■ DIRECTIONS FOR THIS TASK
According to the provided passage, how long does the script that checks the small text files take to run on the writer's machine?
BEGIN PROVIDED PASSAGE
For example, I have a script that basically reads a few small text files and checks that they are properly formatted, but it takes 27 seconds to run, on my machine, due to a significant amount of string manipulation. This string manipulation makes thousands of new processes by calling various utilities, hence the slowness. I am pretty confident that if some of the utilities were built in, namely grep, sed, cut, tr, and expr, then the script would run in a second or less (based on my experience in C).

It seems there would be a lot of situations where building these utilities in would make the difference between whether or not a solution in shell script has acceptable performance.

Obviously, there is a reason it was chosen not to make these utilities built in. Maybe having one version of a utility at a system level avoids having multiple unequal versions of that utility being used by various shells. I really can't think of many other reasons to keep the overhead of creating so many new processes, and POSIX defines enough about the utilities that it does not seem like much of a problem to have different implementations, so long as they are each POSIX compliant. At least not as big a problem as the inefficiency of having so many processes.
END PROVIDED PASSAGE
BEGIN PROVIDED DATA
Computed values

At the r2SCAN on r2SCAN+rVV10 geometries level, a surface O atom (bonded to 3 Al; 2.4 Å below the surface's top heavy atom; one of 14 alike) of hydroxylated α-Al$_2$O$_3$(0001) surface with 5.1 terminal and 5.1 bridging OH groups per nm² shows a Bader atomic charge q(O) in the electronic ground state of -1.65 e and an O Bader charge (core-hole state, incl. hole charge) of -0.92 e. According to PBEsol on HSE06 geometries, a C vacancy with 3 N in place of 3 Si beside it (charge +3; 3.7 Å into the 4H-SiC from the interface at the Si face (0001) of 4H-SiC; nearest its centre are C at 1.8 Å, N at 2.3 Å and Si at 2.4 Å) in a stack of SiO2 on the polar faces of 4H-SiC (remark: atoms' shifts narrowly missed their lab check; one small model of the interface; includes a wider rearrangement of the stack; atoms move off their sites) has a C 1s ΔBE due to the defect (initial state, single atom, r = 5.2 Å from the defect centre) of 0.84 eV and a C 1s ΔBE due to the defect (initial state, single atom, r = 6.3 Å from the defect centre) of 0.63 eV. At the optB88-vdW//rev-vdW-DF2 level, the reaction WCp2* → W(Cp)* + (Cp)* on W(110) (remark: this method puts whole depositions too far uphill) shows a reaction energy for separately adsorbed reactants and products of 0.01 eV. At the RPBE ΔSCF on r2SCAN+rVV10 geometries level, a surface Ru atom (bonded to 9 Ru, and to Cl of the adsorbate; 1.2 Å below the adsorbate-free surface's top heavy atom; one of 2 alike) beside intact adsorbed HfCp2Cl2 on O(2×2)/Ru(0001) surface with hcp-site O at 1/4 ML coverage (θ = 0.99 nm⁻²) (remark: its lab check passed, but had no case like this) shows an E$_B$(Ru 3d5/2) (E$_F$ = 0, calibrated to one experimental line) of 279.69 eV and a binding energy offset of the ruthenium 3d5/2 photoemission peak from the substrate's own peak of -0.30 eV. At the rev-vdW-DF2 level, surface-bound Ta(CH$_3$O)$_3$ on aluminum-terminated Al$_3$Ta(110) shows a Bader net charge Q$_{ads}$ of -1.43 e, an adsorbate-induced work function change, one adsorbate per 1.4 nm² of -0.90 eV and a largest harmonic frequency of the adsorbed species of 3010 cm^-1. At the r2SCAN meta-GGA level, In$_2$O$_3$ (cubic, Ia-3) with 6.25% Mo occupancy of the In sublattice (1.9×10²¹ cm⁻³) (periodic array of neutral dopants, site beside 6 O, at the undoped r2SCAN lattice, site symmetry -3) (remark: not checked against measurements; another form is close in energy, and other methods may prefer it; dopant states pin the Fermi level, so the carrier count is an estimate) shows a spin–orbit coupling (SOC) contribution to the Fermi level position above the conduction band bottom for rigid-band filling of the pure host to the same electron density of -0.001 eV. According to HSE06 ΔSCF on r2SCAN+rVV10 geometries, a C atom (bonded to 3 H and C; 2.1 Å above the adsorbate-free surface's top heavy atom) of intact adsorbed iPrOH on hydroxylated anatase TiO$_2$(001) at a terminal OH coverage of 4.7 nm⁻² (θ = 0.78 nm⁻²) (remark: not checked against measurements; the real surface's full reconstruction is left out) has a core-level C 1s binding-energy shift (relative to C bonded to 3 H and C in gaseous iPrOH) of -0.01 eV. At the PBE0-D3(BJ)//ωB97X-D3(BJ) level, the gas-phase reaction of CuI with H$_2$ giving the oxidative-addition product CuH$_2$I (remark: the same calculation in ωB97M-V missed its lab check on activation energies) shows an activation enthalpy at 298 K relative to the separated reactants on the triplet surface of 291.8 kJ mol⁻¹. At the r2SCAN+rVV10 on rescaled rev-vdW-DF2 geometries level, subsurface H_i in TiSi$_2$(111) (C54 phase, Si termination) (axes a < b < c, the most weakly bound atom of an adsorbed layer of 10.3 H atoms/nm² (7 per cell), with the others left on the surface, most stable site up to 2.15 Å deep) (remark: the same calculation in rev-vdW-DF2 missed its lab check on pure metals; the clean surface is partly reconstructed; the layer reconstructs the surface, and other reconstructions may be lower) shows a ΔE relative to on-surface H of 0.68 eV. According to r2SCAN+rVV10, Pca2₁ ZrO$_2$ with 6.25% Y on cation sites, compensated by vacancies on 1.56% of O sites (film orientation (001), biaxial strain +1%, alloy model: one Zr$_{30}$Y$_2$O$_{63}$ SQS, domain state: single, tensor axes: 1 = long axis, 3 = P direction from the fluorite reference) (remark: not checked against measurements) has an elastic stiffness C$_{11}$ of 311 GPa, an elastic stiffness C$_{22}$ of 363 GPa, an elastic stiffness C$_{33}$ of 352 GPa, an elastic stiffness C$_{23}$ of 116 GPa, an elastic stiffness C$_{13}$ of 95 GPa and an elastic stiffness C$_{12}$ of 114 GPa. According to B3LYP-D4/C-PCM with no outer waters, SiF$_3$(OH)$_2$⁻ (aq) (trigonal-bipyramidal coordination, total spin 0) has a largest harmonic wavenumber of 3818 cm^-1. At the ωB97M-V//ωB97X-D3(BJ) level, gaseous Ni(CO)3 (name: tricarbonylnickel) (remark: unsure, as CCSD(T) disagrees; the double hybrid and the other functionals disagree) shows an adiabatic ionization energy of 7.57 eV.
END PROVIDED DATA
■ EXERCISE RESPONSE
27 seconds